Foreign Commercial Satellite Services Bill Advances on Capitol Hill
Published on June 12, 2013 – Access Intelligence
The U.S. House Armed Services Committee is addressing concerns on foreign commercial satellite services, under a measure recently passing through committee – H.R. 1960, the National Defense Authorization Bill for Fiscal Year 2014, which could prevent a number of satellite providers from contracting with the U.S. Government.
“Legally speaking, these changes have the potential to impact future contracts,” said University of Mississippi School of Law School Professor Joanne Gabrynowicz who serves as director of the National Center for Remote Sensing, Air and Space Law and Research in Oxford, Miss.

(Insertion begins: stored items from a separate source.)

Computed values

## Al2TaTi (space group C2/m), neutral point defect Va(Ti) (next to 8 Al, 2 Ta and 2 Ti), 36-atom cell
AM05 results
average DOS within approximately ±0.4 eV of the Fermi level: 0.658 states/eV per atom

## Sm-type lithium, point defect Cd(Li) (site 1 of 2), 1 in 48
GGA-PBE results
average DOS within approximately ±0.4 eV of the Fermi level: 0.456 states/eV per atom

## LaCuSi (space group P63/mmc)
GGA-PBE results
average DOS within approximately ±0.4 eV of the Fermi level: 0.598 states/eV per atom

## MoN2Ta (space group P6_3/mmc), point defect O(N), 25% O
r2SCAN+rVV10 results
average DOS within approximately ±0.4 eV of the Fermi level: 0.258 states/eV per atom

## rock-salt zirconium nitride (space group Fm-3m)
GGA-PBE results
average DOS within approximately ±0.4 eV of the Fermi level: 0.315 states/eV per atom

## SSe7Sn2Zr2 (space group Cm)
r2SCAN+rVV10 results
average DOS within approximately ±0.4 eV of the Fermi level: 0.165 states/eV per atom

## hcp Y (space group P63/mmc), neutral C interstitial, 36-atom cell
SCAN results
average DOS within approximately ±0.4 eV of the Fermi level: 1.528 states/eV per atom

## C4NbTa3 (space group Pm-3m), vanadium substitutional on niobium, 1 in 4
LDA results
average DOS within approximately ±0.4 eV of the Fermi level: 0.363 states/eV per atom

## MoSi8W3 (space group Immm)
r²SCAN results
average DOS within approximately ±0.4 eV of the Fermi level: 0.099 states/eV per atom

## AlAsGaN (space group Pmm2), point defect C(N), 12.5% C
GGA-PBE results
average DOS within approximately ±0.4 eV of the Fermi level: 0.176 states/eV per atom

## Sn2S3Te (space group Imm2)
revPBE+D3(BJ) results
average DOS within approximately ±0.4 eV of the Fermi level: 0.166 states/eV per atom

## InGaNAs (space group R3m), neutral In vacancy, 28-atom cell
GGA-PBE results
remark: doubtful
average DOS within approximately ±0.4 eV of the Fermi level: 0.271 states/eV per atom

## TiRu2Al (space group P4/mmm)
r²SCAN results
average DOS within approximately ±0.4 eV of the Fermi level: 0.517 states/eV per atom

## NbO6Sr2Ti (space group P4/mmm), neutral point defect C(i), 30-atom cell
GGA-PBE results
average DOS within approximately ±0.4 eV of the Fermi level: 0.154 states/eV per atom

## Cu2SeTe (space group Pmm2), In substituting for Cu (8-fold site), 1 in 16
PBE+D3(BJ) results
average DOS within approximately ±0.4 eV of the Fermi level: 0.378 states/eV per atom

## CGeSi2 (space group P3m1), point defect N(C) (site 2 of 2), 1 in 8
GGA-PBEsol results
average DOS within approximately ±0.4 eV of the Fermi level: 0.201 states/eV per atom

## FeMnNiPt (space group P4mm), neutral point defect Va(Pt), 32-atom cell
r²SCAN results
average DOS within approximately ±0.4 eV of the Fermi level: 0.589 states/eV per atom
spin polarization near EF: -46.60 %
net spin magnetic moment per cell: 63.28 Bohr magnetons
largest atomic spin magnetic moment: 3.719 Bohr magnetons

## PbS2Ta (space group P6_3/mmc)
GGA-PBE results
remark: doubtful
average DOS within approximately ±0.4 eV of the Fermi level: 0.329 states/eV per atom

## Al2IrMg (space group Fm-3m), point defect Ag(Mg), 1 in 8
LAK results
average DOS within approximately ±0.4 eV of the Fermi level: 0.250 states/eV per atom

## LiMnAs (space group P4/nmm)
RPBE results
average DOS within approximately ±0.4 eV of the Fermi level: 0.465 states/eV per atom
spin polarization near EF: -0.28 %
largest atomic spin magnetic moment: 1.848 Bohr magnetons
measured: LiMnAs (tetragonal, antiferromagnetic, P4/nmm): ordered moment = 3.72 μB (for Mn, 1.6 K, neutron powder diffraction)

## Mo3S8Sn (space group P-6m2)
optB88-vdW results
average DOS within approximately ±0.4 eV of the Fermi level: 0.093 states/eV per atom

## AlAsInSb (space group R3m)
PBE+D3 results
average DOS within approximately ±0.4 eV of the Fermi level: 0.070 states/eV per atom

## AsBaPt (space group P2_13)
GGA-PBEsol results
average DOS within approximately ±0.4 eV of the Fermi level: 0.424 states/eV per atom

## manganese diselenide (MnSe2) (space group Pa-3)
r²SCAN results
average DOS within approximately ±0.4 eV of the Fermi level: 0.567 states/eV per atom
spin polarization near EF: -11.36 %
largest atomic spin magnetic moment: 3.275 Bohr magnetons
measured: MnSe2 (pyrite, Pa-3): ordered moment = 5 μB (for Mn)

## AgIrSi2 (space group Pmn2_1)
PW91 results
average DOS within approximately ±0.4 eV of the Fermi level: 0.346 states/eV per atom

## TiNbMoSi6 (space group P2)
r²SCAN results
average DOS within approximately ±0.4 eV of the Fermi level: 0.305 states/eV per atom

## S4SnTi (space group C2/m)
PBE+D3(BJ) results
average DOS within approximately ±0.4 eV of the Fermi level: 0.209 states/eV per atom

## Cd3O4Zn (space group Pm-3m)
optB88-vdW results
remark: doubtful
average DOS within approximately ±0.4 eV of the Fermi level: 0.042 states/eV per atom

## O3-NaO2Ti, point defect Hf(Ti), 25% Hf
GGA-PBEsol results
average DOS within approximately ±0.4 eV of the Fermi level: 0.478 states/eV per atom

## HfSe6TiZr (space group P3m1)
r²SCAN results
average DOS within approximately ±0.4 eV of the Fermi level: 0.142 states/eV per atom

## ZrSnS3Te (space group P3m1)
LDA results
average DOS within approximately ±0.4 eV of the Fermi level: 0.257 states/eV per atom

## Ni2Pd2Pt2Si3 (space group Amm2)
WC results
average DOS within approximately ±0.4 eV of the Fermi level: 0.257 states/eV per atom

In May, the Strategic Forces Congressional Subcommittee released their portion of the National Defense Authorization Act, specifying DoD’s budget and expenditures. Section 16 of H.R. 1960, titled Foreign Commercial Satellite Services, contains provisions, which, if passed, would amend Chapter 135, Title 10 of the United States Code and prohibit the U.S. Secretary of Defense from entering into a contract for satellite services with a foreign entity under certain circumstances. The prohibited foreign entities, according to the language of both the proposed bill and the National Defense Authorization Act for Fiscal Year 2013, include the People’s Republic of China, North Korea, and “any country that is a state sponsor of terrorism.”